Our route around Antiguo begins at the Palacio de Miramar. Queen Maria Christina fell in love with San Sebastián and ordered that a palace be built in 1893. It sits on an exceptional site that separates Playa de la Concha from Playa de Ondarreta, and its gardens have breathtaking views over the bay. The building was designed by English architect Selden Womun and construction was overseen by José Goikoa. Womun’s British influences, and the similarities between this spectacular brick and sandstone building and the typical country houses of the English nobility, are clear to see.
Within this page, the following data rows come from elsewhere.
N 12.272 8.567 2.177
Ti 10.225 9.015 2.244
Ti 6.043 9.909 2.159
Ti 7.83 7.282 2.252
Ti 11.664 4.315 4.248
Ti 0.351 0.121 4.349
N 8.947 0.528 4.338
Ti 6.881 0.954 4.326
N 4.799 1.369 4.29
Ti 2.721 1.804 4.31
N 11.331 2.217 4.347
Ti 9.286 2.631 4.35
N 7.194 3.057 4.301
Ti 5.097 3.473 4.286
N 3.043 3.913 4.313
N 9.58 4.743 4.339
Ti 7.5 5.16 4.302
N 5.425 5.616 4.306
Ti 3.348 6.031 4.292
N 11.958 6.444 4.31
Ti 9.892 6.85 4.325
N 7.811 7.301 4.32
Ti 5.735 7.752 4.29
N 3.682 8.163 4.329
Ti 12.283 8.567 4.332
N 10.201 8.995 4.311
Ti 8.117 9.444 4.263
N 6.057 9.857 4.3
O 11.666 4.366 6.293
Ti 4.774 1.339 6.404
N 2.755 1.798 6.37
N 9.25 2.645 6.444
Ti 7.178 3.044 6.389
N 5.116 3.487 6.429
Ti 9.465 4.744 6.442
N 7.498 5.191 6.426
Ti 5.444 5.634 6.39
Ti 11.985 6.518 6.405
Ti 7.777 7.342 6.37
N 5.738 7.726 6.444
Ti 3.705 8.134 6.433
Ti 10.165 9.031 6.376
N 8.125 9.416 6.42
N 0.348 0.094 6.491
Ti 8.967 0.542 6.456
N 6.879 0.938 6.459
Ti 3.113 3.898 6.514
N 3.35 6.024 6.464
N 9.869 6.879 6.48
N 12.268 8.584 6.482
Ti 6.061 9.837 6.461
Ti 11.364 2.189 6.621
N 4.869 1.366 8.404
N 3.186 3.865 8.441
N 5.454 5.582 8.399
N 11.916 6.521 8.392
N 10.162 9.005 8.442
N 6.047 9.734 8.43
N 11.038 2.928 8.457
N 7.166 3.079 8.459
N 9.428 4.817 8.476
N 7.803 7.319 8.483
N 8.948 0.576 8.606
N 1.131 1.81 8.562
Ti 5.187 3.539 8.581
Ti 9.825 6.949 8.573
N 3.674 8.089 8.586
Ti 6.82 0.874 8.657
Ti 12.224 8.548 8.66
Ti 7.465 5.266 8.772
Ti 5.75 7.736 8.83
Ti 0.36 -0.011 8.863
Ti 9.044 2.677 8.92
Ti 3.369 6.009 8.919
Ti 8.175 9.298 9.012
Ti 3.009 1.708 9.168
Ti 11.397 4.73 9.338
O 3.71 0.375 10.348
O 2.188 5.361 10.397
O 10.242 6.194 10.444
O 5.125 3.365 10.519
O 6.79 0.822 10.601
O 7.472 5.137 10.565
O 4.443 6.081 10.59
O 6.125 8.138 10.562
O 12.007 8.596 10.555
O 10.757 0.476 10.671
O 8.952 8.565 10.701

The palace served for a long time as the summer residence of the Spanish monarchy but is now owned by the Local Council of San Sebastián and is free to visit. Running beneath the gardens is the MiramArt Tunnel with its sea-themed artwork. It’s the only walkway between the two beaches during high tide.

Playa de Ondarreta may be smaller than neighbouring La Concha, and the waves may be much gentler than at Zurriola (the preferred surf beach), but it’s pleasant and more peaceful and a great choice for a family beach day. Keen swimmers can tackle the 500 metres from Ondarreta to Santa Clara Island. The distance is more manageable if you stop to rest on one of the floating platforms (known locally as gabarrones) anchored in the bay in summer – children and big kids alike will enjoy the slides and diving boards.

The star of the Antiguo neighbourhood is undoubtedly the set of sculptures at the end of the promenade, called the Peine del Viento, or Comb of the Wind. The sculptures were installed in 1977 and are the result of a collaboration between the sculptor Eduardo Chillida and the architect Luis Peña Ganchegui. The pieces sit in beautiful dialogue with nature and are particularly impressive when the wild Cantabrian Sea is battering the shore. The three steel sculptures constantly disappear and reappear amid the crashing waves, and powerful jets of water spew out of small holes in the granite terraces that jut out over the water’s edge. It’s a fascinating natural and artistic experience when the conditions are right.

Finish your stroll through Antiguo in Calle Matia, the neighbourhood’s main shopping street and the place with the best pintxo bars. Thursdays from 8 p.m. is pintxo pote, when bars offer a pintxo and drink for a fixed price. What better way to end your day.